Bug#1028541: lvm2: LVM filters render server unbootable

2024-01-10 Thread Friedrich Weber
Hi,

On Tue, 29 Aug 2023 17:25:23 +0200 Friedrich Weber 
wrote:
> I'm seeing this bug in a different usecase on Debian Bookworm with LVM
> 2.03.16-2: multipath is set up, the multipath device is an LVM
> physical volume in a volume group with a thin pool. To prevent LVM from
> picking up on the multipath components, /etc/lvm/lvm.conf has a
> global_filter that rejects the multipath components by matching on their
> /dev/disk/by-id symlink paths.

FWIW, for this usecase there seems to be a viable workaround: Instead of
manually adding a global_filter that ignores multipath components, rely
on LVM's own multipath component detection (available since LVM 2.03.13
[1]) that reads /etc/multipath/wwids. Installing multipath-tools-boot
makes this file available in initramfs, and then detection also works in
early boot. The description of multipath-tools-boot states that it
should not be installed if not booting from a multipath device, but
currently I don't see any downside of installing it here (not booting
from a multipath device).

Still, is there a chance the mentioned patches could be backported?
Without them, global_filter is not functioning as expected.

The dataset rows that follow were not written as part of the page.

Relaxed structures: Mg2SnSe4

Biaxial strain was applied to Mg2SnSe4 in the (001) plane. Positive strain is tensile. The atoms and the rest of the lattice relaxed, so that the only stress is the imposed one.

Mg2SnSe4 (Fd-3m), relaxed in LDA (VASP):
{"group": "Fd-3m", "origin": 2, "cell": {"a": 11.024}, "sites": [["Mg", "16d", 0, 0, 0.5], ["Se", "32e", 0.0092, 0.0092, 0.7408], ["Sn", "8a", 0.125, 0.125, 0.125]]}

Mg2SnSe4 (Fd-3m), relaxed in MS0 (VASP):
{"group": "Fd-3m", "origin": 2, "cell": {"a": 11.17}, "sites": [["Mg", "16d", 0, 0, 0.5], ["Se", "32e", 0.0086, 0.0086, 0.7414], ["Sn", "8a", 0.125, 0.125, 0.125]]}

Mg2SnSe4 (Fd-3m), relaxed in HSE06 (VASP):
{"group": "Fd-3m", "origin": 2, "cell": {"a": 11.127}, "sites": [["Mg", "16d", 0, 0, 0.5], ["Se", "32e", 0.0079, 0.0079, 0.7421], ["Sn", "8a", 0.125, 0.125, 0.125]]}

Mg2SnSe4 (Fd-3m), -0.8% biaxial strain in the (001) plane, relaxed in r2SCAN (VASP):
{"group": "I4_1/amd", "origin": 2, "cell": {"a": 7.818, "c": 11.255}, "sites": [["Mg", "8c", 0, 0, 0], ["Se", "16h", 0, 0.0145, 0.7597], ["Sn", "4b", 0, 0.25, 0.375]]}

Mg2SnSe4 (Fd-3m), -0.8% biaxial strain in the (001) plane, relaxed in PBEsol (Quantum ESPRESSO):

> https://sourceware.org/git/?p=lvm2.git;a=commit;h=17a3585cbb55d9a15ced9775a18b50c53a50ee8e
> https://sourceware.org/git/?p=lvm2.git;a=commit;h=c9fdc828ff0504bc2e57f65862bc382f7663a8a2
> https://sourceware.org/git/?p=lvm2.git;a=commit;h=6d14144d311fb347e4225ad6a48d4900b39445c4
> https://sourceware.org/git/?p=lvm2.git;a=commit;h=bd05318ba2fc588be6339f5dc61f09195996b0e9

Best,

Friedrich

[1]
https://gitlab.com/lvmteam/lvm2/-/commit/90485650931d3fc04d00c92a729050c8743969e5
[2] https://packages.debian.org/bookworm/multipath-tools-boot



Bug#1028541: lvm2: LVM filters render server unbootable

2023-08-29 Thread Friedrich Weber
Hi,

I'm seeing this bug in a different usecase on Debian Bookworm with LVM
2.03.16-2: multipath is set up, the multipath device is an LVM
physical volume in a volume group with a thin pool. To prevent LVM from
picking up on the multipath components, /etc/lvm/lvm.conf has a
global_filter that rejects the multipath components by matching on their
/dev/disk/by-id symlink paths.

I have replicated this setup in a VM, with the following global_filter
in /etc/lvm/lvm.conf:

devices {

global_filter=["r|/dev/disk/by-id/scsi-0QEMU_QEMU_HARDDISK_drive-scsi1|","r|/dev/disk/by-id/scsi-0QEMU_QEMU_HARDDISK_drive-scsi2|"]
}

The relevant portion of /dev/disk/by-id:

lrwxrwxrwx 1 root root  9 Aug 29 16:31
scsi-0QEMU_QEMU_HARDDISK_drive-scsi1 -> ../../sdb
lrwxrwxrwx 1 root root  9 Aug 29 16:31
scsi-0QEMU_QEMU_HARDDISK_drive-scsi2 -> ../../sdc

After running update-initramfs and rebooting, pvs and other LVM
tooling reports the following warning:

# pvs
  WARNING: Device mismatch detected for somegroup/somethinpool_tmeta
which is accessing /dev/sdb instead of /dev/mapper/mpatha.
  WARNING: Device mismatch detected for somegroup/somethinpool_tdata
which is accessing /dev/sdb instead of /dev/mapper/mpatha.
  PV VGFmt  Attr PSize  PFree
  /dev/mapper/mpatha somegroup lvm2 a--  <4.00g <2.99g

>From reading this report and the now-resolved upstream report, this
seems to happen because the /dev/disk/by-id symlinks are not available
by the time the LVM udev hooks run, so the r|...| filters do not have
any effect. Indeed, if I use r|/dev/sdb| and r|/dev/sdc| instead, run
update-initramfs and reboot, the warning does not appear anymore.
However, being able to use the /dev/disk/by-id paths would be preferable.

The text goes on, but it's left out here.